- [Exercise aim]: In the listing that follows, count each line where the word "electronic" appears; write nothing but the count.
══════
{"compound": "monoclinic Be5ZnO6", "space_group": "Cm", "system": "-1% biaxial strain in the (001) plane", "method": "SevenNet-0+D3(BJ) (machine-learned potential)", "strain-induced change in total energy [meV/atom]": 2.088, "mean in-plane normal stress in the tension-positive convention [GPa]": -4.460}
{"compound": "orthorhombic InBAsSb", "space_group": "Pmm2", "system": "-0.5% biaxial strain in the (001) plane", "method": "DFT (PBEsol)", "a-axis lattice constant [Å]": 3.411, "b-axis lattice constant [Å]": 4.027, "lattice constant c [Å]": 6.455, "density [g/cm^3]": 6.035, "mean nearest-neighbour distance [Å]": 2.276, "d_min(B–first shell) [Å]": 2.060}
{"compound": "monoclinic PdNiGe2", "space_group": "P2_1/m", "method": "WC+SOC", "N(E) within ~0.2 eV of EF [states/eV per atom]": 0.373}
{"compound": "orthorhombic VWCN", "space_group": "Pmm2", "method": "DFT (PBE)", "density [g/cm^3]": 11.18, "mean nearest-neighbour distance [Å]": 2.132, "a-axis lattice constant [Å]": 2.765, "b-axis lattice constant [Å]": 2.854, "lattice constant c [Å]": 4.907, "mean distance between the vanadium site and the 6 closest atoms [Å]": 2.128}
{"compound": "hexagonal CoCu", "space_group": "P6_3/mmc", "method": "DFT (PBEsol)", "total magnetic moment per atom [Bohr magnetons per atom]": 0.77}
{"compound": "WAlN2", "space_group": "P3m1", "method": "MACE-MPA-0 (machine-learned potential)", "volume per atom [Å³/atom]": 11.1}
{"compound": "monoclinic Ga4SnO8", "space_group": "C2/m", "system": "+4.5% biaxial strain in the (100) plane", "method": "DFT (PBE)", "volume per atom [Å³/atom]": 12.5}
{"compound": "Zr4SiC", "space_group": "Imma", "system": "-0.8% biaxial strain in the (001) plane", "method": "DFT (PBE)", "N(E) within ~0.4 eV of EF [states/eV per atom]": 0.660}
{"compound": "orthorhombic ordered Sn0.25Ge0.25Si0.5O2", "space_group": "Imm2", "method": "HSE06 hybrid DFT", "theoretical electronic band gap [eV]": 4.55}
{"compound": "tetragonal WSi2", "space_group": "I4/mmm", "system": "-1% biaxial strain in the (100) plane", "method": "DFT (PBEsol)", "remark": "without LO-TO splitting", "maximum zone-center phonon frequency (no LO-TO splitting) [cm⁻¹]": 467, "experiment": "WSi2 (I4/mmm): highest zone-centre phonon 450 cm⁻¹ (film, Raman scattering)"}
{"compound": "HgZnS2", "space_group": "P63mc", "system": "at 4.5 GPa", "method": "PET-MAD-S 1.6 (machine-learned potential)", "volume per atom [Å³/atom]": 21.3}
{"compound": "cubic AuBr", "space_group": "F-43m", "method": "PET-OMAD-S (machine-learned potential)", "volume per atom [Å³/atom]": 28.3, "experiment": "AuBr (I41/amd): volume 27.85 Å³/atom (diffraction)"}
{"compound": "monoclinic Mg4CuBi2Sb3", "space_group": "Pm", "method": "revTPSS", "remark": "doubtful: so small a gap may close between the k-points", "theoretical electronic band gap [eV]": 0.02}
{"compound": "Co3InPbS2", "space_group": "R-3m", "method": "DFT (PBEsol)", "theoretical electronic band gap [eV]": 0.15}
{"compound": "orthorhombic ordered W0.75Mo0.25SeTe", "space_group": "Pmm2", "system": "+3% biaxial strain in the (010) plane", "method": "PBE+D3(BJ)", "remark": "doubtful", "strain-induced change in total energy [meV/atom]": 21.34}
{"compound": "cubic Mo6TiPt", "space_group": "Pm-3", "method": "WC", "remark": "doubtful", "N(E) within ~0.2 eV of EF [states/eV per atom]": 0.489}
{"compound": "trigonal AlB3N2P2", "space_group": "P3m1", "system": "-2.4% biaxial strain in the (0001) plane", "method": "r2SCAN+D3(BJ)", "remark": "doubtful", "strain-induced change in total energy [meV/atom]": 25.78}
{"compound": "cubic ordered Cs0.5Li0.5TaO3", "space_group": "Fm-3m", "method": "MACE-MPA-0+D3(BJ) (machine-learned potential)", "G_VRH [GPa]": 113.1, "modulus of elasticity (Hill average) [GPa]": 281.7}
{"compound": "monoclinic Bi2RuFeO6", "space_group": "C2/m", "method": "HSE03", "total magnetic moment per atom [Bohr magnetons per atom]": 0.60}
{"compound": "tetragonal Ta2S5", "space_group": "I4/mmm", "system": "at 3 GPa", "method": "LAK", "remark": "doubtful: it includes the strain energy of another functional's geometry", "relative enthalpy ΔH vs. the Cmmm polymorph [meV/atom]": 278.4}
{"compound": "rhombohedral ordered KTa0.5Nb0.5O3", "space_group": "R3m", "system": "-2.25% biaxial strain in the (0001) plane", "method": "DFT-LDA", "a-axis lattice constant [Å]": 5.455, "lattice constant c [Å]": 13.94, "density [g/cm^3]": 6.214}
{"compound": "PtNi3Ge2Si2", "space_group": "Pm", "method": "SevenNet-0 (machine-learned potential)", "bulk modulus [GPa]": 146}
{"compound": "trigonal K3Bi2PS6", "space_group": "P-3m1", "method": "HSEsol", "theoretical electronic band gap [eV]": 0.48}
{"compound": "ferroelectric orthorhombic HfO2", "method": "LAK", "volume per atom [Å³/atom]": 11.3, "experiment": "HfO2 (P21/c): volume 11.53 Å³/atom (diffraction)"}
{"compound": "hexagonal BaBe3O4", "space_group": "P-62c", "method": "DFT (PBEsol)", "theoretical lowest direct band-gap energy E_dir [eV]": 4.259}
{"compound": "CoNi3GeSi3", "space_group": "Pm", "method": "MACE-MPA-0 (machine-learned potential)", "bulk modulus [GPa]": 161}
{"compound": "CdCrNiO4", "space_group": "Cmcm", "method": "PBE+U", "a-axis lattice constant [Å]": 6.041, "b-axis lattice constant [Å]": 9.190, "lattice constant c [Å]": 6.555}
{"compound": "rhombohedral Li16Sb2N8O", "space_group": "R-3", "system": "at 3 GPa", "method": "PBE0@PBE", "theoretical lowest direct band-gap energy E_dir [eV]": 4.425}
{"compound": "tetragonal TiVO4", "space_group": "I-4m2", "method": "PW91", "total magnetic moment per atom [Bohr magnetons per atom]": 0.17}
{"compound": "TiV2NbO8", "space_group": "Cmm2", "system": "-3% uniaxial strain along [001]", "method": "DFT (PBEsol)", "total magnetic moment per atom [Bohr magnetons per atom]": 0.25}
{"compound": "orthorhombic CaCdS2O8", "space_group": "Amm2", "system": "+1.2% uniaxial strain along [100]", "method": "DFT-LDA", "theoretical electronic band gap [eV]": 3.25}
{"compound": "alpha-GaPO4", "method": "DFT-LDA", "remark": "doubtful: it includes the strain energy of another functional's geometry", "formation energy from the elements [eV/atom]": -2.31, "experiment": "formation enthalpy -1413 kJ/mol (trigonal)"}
══════
- [Answer to the exercise]: 5